The university has now received a total of more than $11 million from Bailey, who died in 2015 at age 87, and her foundation. In honor of those gifts, the state Board of Regents today renamed the music school the Dr. Bobbie Bailey School of Music.

“Bobbie Bailey had a vision for music at Kennesaw State University to build a world-class school,” said Ivan Pulinkala, dean of the College of the Arts. “She used to joke, ‘This is my school of music,’ and now it is. This is a total game-changer for us.”

Pamela Whitten, president of Kennesaw State, said in a press release that Bailey’s commitment to music, nursing and athletics at the school has impacted generations of students. “The strong relationship between KSU and the Bailey Foundation continues to grow with this generous gift,” Whitten said.

Bailey and the Bailey Foundation have a long history of supporting KSU. She helped fund the Dr. Bobbie Bailey and Family Performance Center and donated 27 Steinway pianos to the School of Music in 2008 so it could receive the prestigious All-Steinway School designation.

Bobbie Bailey

KSU Symphony Orchestra students in front of the Bailey Performance Center before a 2016 concert.

Additionally, she gave major funding for the Audrey and Jack Morgan Concert Hall, which is named for her sister and brother-in-law. Bailey also provided financial support to the university’s athletic and nursing programs, including funding the Bobbie Bailey Athletic Complex. The university awarded her a Doctor of Humane Letters in 1998.

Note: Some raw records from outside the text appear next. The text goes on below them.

Calculated properties

| compound | space group | theory | result |
|---|---|---|---|
| Sr3P2 | I-42d | r2SCAN+rVV10 | Sr–P nearest-neighbor distance 2.98 Å |
| NbPdBi | I4/mmm | DFT-r2SCAN | Nb–Pd nearest-neighbor distance 2.84 Å; Pd–Bi nearest-neighbor distance 2.93 Å |
| ZnPt(NH3)4(C2O4)2·4H2O | Immm | r2SCAN+rVV10 | H–O nearest-neighbor distance 0.98 Å; N–H nearest-neighbor distance 1.02 Å; C–O nearest-neighbor distance 1.24 Å; Zn–O nearest-neighbor distance 2.02 Å; N–Pt nearest-neighbor distance 2.05 Å |
| SrNbTeO6 | P-31c | DFT-r2SCAN | Nb–O nearest-neighbor distance 2.01 Å; Te–O nearest-neighbor distance 2.02 Å; Sr–O nearest-neighbor distance 2.58 Å |
| CaBi2O5 | C2/c, No. 15 | DFT-r2SCAN | Bi–O nearest-neighbor distance 2.06 Å; Ca–O nearest-neighbor distance 2.25 Å |
| CaPdSn6 | Amm2 | DFT-r2SCAN | Pd–Sn nearest-neighbor distance 2.81 Å; nearest-neighbour spacing d(Sn–Sn) 3.04 Å; Ca–Sn nearest-neighbor distance 3.34 Å |
| RbNpO2(CO3) | Pmn21, No. 31 | DFT-r2SCAN | C–O nearest-neighbor distance 1.28 Å; Np–O nearest-neighbor distance 1.83 Å; Rb–O nearest-neighbor distance 2.82 Å |
| La3Zn | P4/mmm, No. 123 | DFT-r2SCAN | La–Zn nearest-neighbor distance 3.24 Å; nearest-neighbour spacing d(La–La) 3.54 Å |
First-principles data

PBE0-D3(BJ)//ωB97X-D3(BJ) run on the gas-phase dissociative ionization e⁻ + Ru(cod)(CO) → Ru(CO) + cod⁺ + 2 e⁻, cod: 1,5-cyclooctadiene (remark: not checked against measurements) finished: thermochemical threshold energy at 0 K = 11.06 eV
PBE0-D3(BJ)//ωB97X-D3(BJ) run on gas-phase dissociative electron attachment e⁻ + Si(allyl)Me3 → SiMe3 + allyl⁻ (remark: not checked against measurements) finished: thermochemical threshold energy at 0 K = 2.68 eV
formula; symmetry; case; functional; result; experiment
AgCdScSe3; Cm; -; HSE12; computed smallest valence-to-conduction band gap at the same k-point 2.526 eV; -
Ba3Ca; P-6m2; -; r²SCAN; formation enthalpy 0.1 eV per atom; -
NiPtRuSi3; R3m; -; GGA-PBEsol; "density of states within about 0.2 eV of the Fermi energy 0.646 states/eV per atom; C11 165.1 GPa; C12 165.6 GPa; C13 131.9 GPa; C33 193.3 GPa; C44 66.50 GPa"; -
Rh3V2; Immm; at 12 GPa; HSE; density of states within about 0.2 eV of the Fermi energy 0.636 states/eV per atom; -
fergusonite LaNbO4; C2/c; +2% biaxial strain in the (010) plane; GGA-PBEsol; static relative permittivity 26; unstrained LaNbO4 (C2/c): static permittivity = 19.3 (powder, microwave dielectric measurement)
AlMo3; Cmcm; -; r²SCAN; density of states within about 0.2 eV of the Fermi energy 0.864 states/eV per atom; -
CuIrSrZn; R3m; uniaxial [1-100] strain of -0.5%; GGA-PBEsol; softest optical mode frequency at q = 0 (negative if unstable) 63.96 cm-1; -
ordered Hf0.5Zr0.5TaGe; I4mm; -; HSE12s; V/N 18 Å³ per atom; -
Computed values

Task: estimate the AK13 result for Ag₁₅Cl₃P₄S₁₆ (space group I4̄3d).
Answer: theoretical energy gap 2.63 eV

Experiment gives C10H4N4S4 (P21/c) at ambient pressure an optical gap of 2.61 eV (powder, diffuse reflectance).
Q: What does HSE06+D3 give for C₁₀H₄N₄S₄ (space group P2₁/c) (at a pressure of 4 GPa)?
A: The theoretical energy gap is 2.16 eV.

Q: What does hybrid DFT (HSE06) give for Cs₂ScSe₄Y (space group P3̄m1) ((112̄0) biaxial strain, ε = +2.4%)?
A: The theoretical energy gap is 2.41 eV.

Q: What does DFT (LDA) give for ScNiBi2 (space group P4/nmm) (at 2 GPa)?
A: The theoretical energy gap is 0.00 eV.

Q: What does DFT (r2SCAN) give for AgBGeS₄ (space group I4̄) (remark: doubtful: two programs disagree under PBEsol)?
A: The theoretical energy gap is 2.21 eV.

Q: What does HSEsol give for ordered Na₀.₅Li₀.₅CaBr₃ (space group R3) (at the lattice parameters of NaLiCa₂Cl₆)?
A: The theoretical energy gap is 6.14 eV.

When unstrained ZrO2 (tetragonal, P42/nmc) is measured, the band gap is 5.8 eV.
Task: estimate the hybrid DFT (HSE06) result for ZrO2 (space group P42/nmc) (+2.25% shear strain between [001] and [110]).
Answer: theoretical energy gap 5.74 eV

Q: What does DFT (r2SCAN) give for La4Rh2Cu3Au (space group Cm)?
A: The theoretical energy gap is 0.00 eV.

Task: estimate the HISS result for CoPt3Ni2Si3 (space group Imm2) (+1% uniaxial strain along [001]).
Answer: theoretical energy gap 0.00 eV

Task: estimate the HSE06+D3 result for C6H6Se4 (space group P21) (at 2 GPa).
Answer: theoretical energy gap 1.50 eV

As measured, WP (Pnma) has a band gap of 0 eV (a metal, no gap).
Q: What does MS1 give for WP (tungsten phosphide) (space group P6₃/mmc)?
A: The theoretical energy gap is 0.00 eV.

Measurements on unstrained B3Cr5 (I4/mcm) find a band gap of 0 eV (metallic, no gap).
Task: estimate the hybrid DFT (HSE06) result for B₃Cr₅ (space group I4/mcm) ((001) biaxial strain, ε = +0.75%).
Answer: theoretical energy gap 0.00 eV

Crystal, Space group, System, Theory, Remark, Result
Zn3Ta2O8, C2/c, "B substituting for Zn (site 2 of 2), 1 in 6", GGA-PBEsol, -, net spin magnetisation per cell 0.937 μ_B; highest spin moment of any atom 0.210 μ_B
Ag4TiSe4, I-42m, "vanadium-on-Ti substitution, 1 in every 4 substituted", r²SCAN, -, net spin magnetisation per cell 1 μ_B; highest spin moment of any atom 1.188 μ_B
Rb3NbSe3Te, R3m, "neutral Nb interstitial, 32-atom cell", r²SCAN, -, net spin magnetisation per cell 1 μ_B; highest spin moment of any atom 0.985 μ_B
AlB4N5, I-4, "point defect V(N)^{×} (3-fold site), 30-atom host supercell", r²SCAN, -, net spin magnetisation per cell 1 μ_B; highest spin moment of any atom 0.243 μ_B
chalcopyrite ZnSnAs2, -, "rhenium replacing tin, sublattice concentration 1/8", GGA-PBEsol, -, net spin magnetisation per cell 1 μ_B; highest spin moment of any atom 0.423 μ_B
CrAu12In3, P4/mmm, "point defect V(Au)^{×} (site 4 of 5), 32-atom host supercell", HSE06, -, net spin magnetisation per cell 9.08 μ_B; highest spin moment of any atom 4.157 μ_B
RbTe, P-62m, "point defect V(Rb)^{×} (site 1 of 2), 36-atom host supercell", HSE06, doubtful, net spin magnetisation per cell 1 μ_B
MgBi2O6, P4_2/mnm, "point defect Pb(Bi), 6.25% Pb substitution", B1WC, doubtful, net spin magnetisation per cell 0.996 μ_B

Pulinkala said the $5 million donation will help create an endowment that will provide about $200,000 a year in music scholarships and enable the school to attract top students. The music school has nearly 300 students, and the College of Arts has grown to 1,800 students, making it one of the largest collegiate arts programs in the Southeast.

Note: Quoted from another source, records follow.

First-principles data

Within PET-OMat-S+D3(BJ) (machine-learned potential), FeCuO3 (space group R-3) (remark: not the ground state) is found to have a lowest optical phonon frequency at Γ (imaginary shown as negative) of 173.7 cm-1.
Neutral antisite Si on the Ge sublattice in VW2GeSi5 (space group I4mm) (36-atom cell) was studied in DFT-PBEsol, where its electronic density of states near the Fermi level (within about 0.4 eV) equals 0.262 states/eV per atom.
Pt5Cu4 (space group I4/mmm) was studied in PET-OMAD-S (machine-learned potential), where its enthalpy of formation equals -0.09 eV atom⁻¹.
Within DFT (r2SCAN), Ni4Au2CuAgPb8 (space group C2/m) is found to have a mean atomic volume of 21.2 Å³ per atom.
Within r2SCAN-L, a neutral Cu vacancy in Ca3Cu2O5 (space group Immm) (50-atom cell, from the pure elements) (remark: doubtful: it includes the strain energy of another functional's geometry) is found to have a formation energy E_f of 1.17 eV.
Cs2SrZn2Se4 (space group C2/m) was studied in hybrid DFT (HSE06), where its minimum nearest-neighbour distance equals 2.411 Å.
Within optB86b-vdW, a neutral Ba vacancy in BaRh2P2 (space group I4/mmm) (25-atom cell, from the pure elements) (remark: doubtful: it includes the strain energy of another functional's geometry) is found to have a formation energy E_f of 2.77 eV.
An isolated sheet of Nb2CSe2 (space group P-3m1) (2 layers) was studied in rVV10, where its workfunction equals 5.20 eV.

Computed values

transition-state theory on r2SCAN+rVV10 run on clean (0001) surface of ruthenium, reaction Hf(OtBu)4 → Hf(OtBu)3* + OtBu* (Hf(OtBu)4 = tetrakis(tert-butoxo)hafnium) at a full inhibitor layer of acetylacetone (enol) (bound by Hacac → C5H7O2* + ½ H2; 2.5 per nm²), 1.57 nm² cell, gas at 10 Pa (remark: not checked against measurements; an unconfirmed saddle; the inhibitors move aside, over an unknown barrier; with estimated vibrations) finished: log10 of the prefactor of the reaction from the adsorbed state in s⁻¹ at 250 °C = 11.8, decadic logarithm of the rate coefficient in s⁻¹ for reaction out of the adsorbed state at 250 °C = -8.3
transition-state theory on r2SCAN+rVV10 run on amorphous SiO₂ film surface with an areal OH density of 4.1/nm², reaction O-[C6H12BO2]* + MoO2Cl2 → O-MoOCl2(O[C6H12BO2])* at a full inhibitor layer of pinacolborane (bound by HBpin + H* → BC6H12O2* + H2; 2.8 per nm²), less one molecule per cell,, 1.45 nm² cell, gas at 10 Pa (remark: not checked against measurements; one patch of a glass that a learned potential made; the slab has a lower form; with estimated vibrations) finished: log10 of the prefactor of the reaction from the adsorbed state in s⁻¹ at 400 °C = 11.7, decadic logarithm of the rate coefficient in s⁻¹ for reaction out of the adsorbed state at 400 °C = 1.0
transition-state theory on r2SCAN+rVV10 run on amorphous HfO2 with 6.7 OH per nm², reaction iPrOH → OiPr* + H* (by O-H scission; iPrOH = isopropanol), 1.19 nm² cell, gas at 10 Pa (remark: this method missed its lab check on sticking probabilities; one patch of a glass that a learned potential made; with estimated vibrations) finished: log10 of the prefactor of the reaction from the adsorbed state in s⁻¹ at 250 °C = 12.8, decadic logarithm of the rate coefficient in s⁻¹ for reaction out of the adsorbed state at 250 °C = 8.5
transition-state theory on r2SCAN+rVV10 run on clean (110) surface of tungsten, reaction SiH2I2 → SiH2I* + I* at a full inhibitor layer of (dimethylamino)trimethylsilane (bound by SiMe3(NMe2) → SiC5H14N* + ½ H2; 2.0 per nm²), 1.48 nm² cell, gas at 10 Pa (remark: not checked against measurements; from a constrained structure, not a true saddle; the inhibitors move aside, over an unknown barrier; the top may be a constrained point on the way into the layer; with estimated vibrations) finished: log10 of the prefactor of the reaction from the adsorbed state in s⁻¹ at 400 °C = 12.2, decadic logarithm of the rate coefficient in s⁻¹ for reaction out of the adsorbed state at 400 °C = 7.4
transition-state theory on r2SCAN+rVV10 run on a-Si₃N₄ surface bearing 4.3 NH₂ groups and 4.3 NH groups per nm², reaction [C4H10N]H* + Hf(NMe2)4 → [C4H10N]Hf(NMe2)3* + HNMe2 (Hf(NMe2)4 = tetrakis(dimethylamido)hafnium) at a full inhibitor layer of butylamine (bound by BuNH2 → C4H11N*; 1.7 per nm²), 1.16 nm² cell, gas at 10 Pa (remark: not checked against measurements; an unconfirmed saddle; its edge-sharing tetrahedra may be unusually reactive; one patch of a glass that a learned potential made; other bonds change too; the slab has a lower form; with estimated vibrations) finished: log10 of the prefactor of the reaction from the adsorbed state in s⁻¹ at 250 °C = 13.1, decadic logarithm of the rate coefficient in s⁻¹ for reaction out of the adsorbed state at 250 °C = 5.2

Bailey became a business trailblazer for women in 1960 when she founded Our-Way Inc., which manufactures refrigeration and heating equipment. The company would grow to $45 million in annual sales and 350 employees with Bailey as sole owner and CEO. It was purchased by Carrier Corp. in 2001. Bailey also owned two record labels and was executive producer of the Georgia Music Hall of Fame Awards shows for 37 years.

Pulinkala said efforts to rename the School of Music in her honor began more than two years ago. “A big gift like this takes a lot of time to develop,” he said. “We wanted to rekindle that relationship. Bobbie Bailey did so much for this school, and we felt it ought to be named for her.”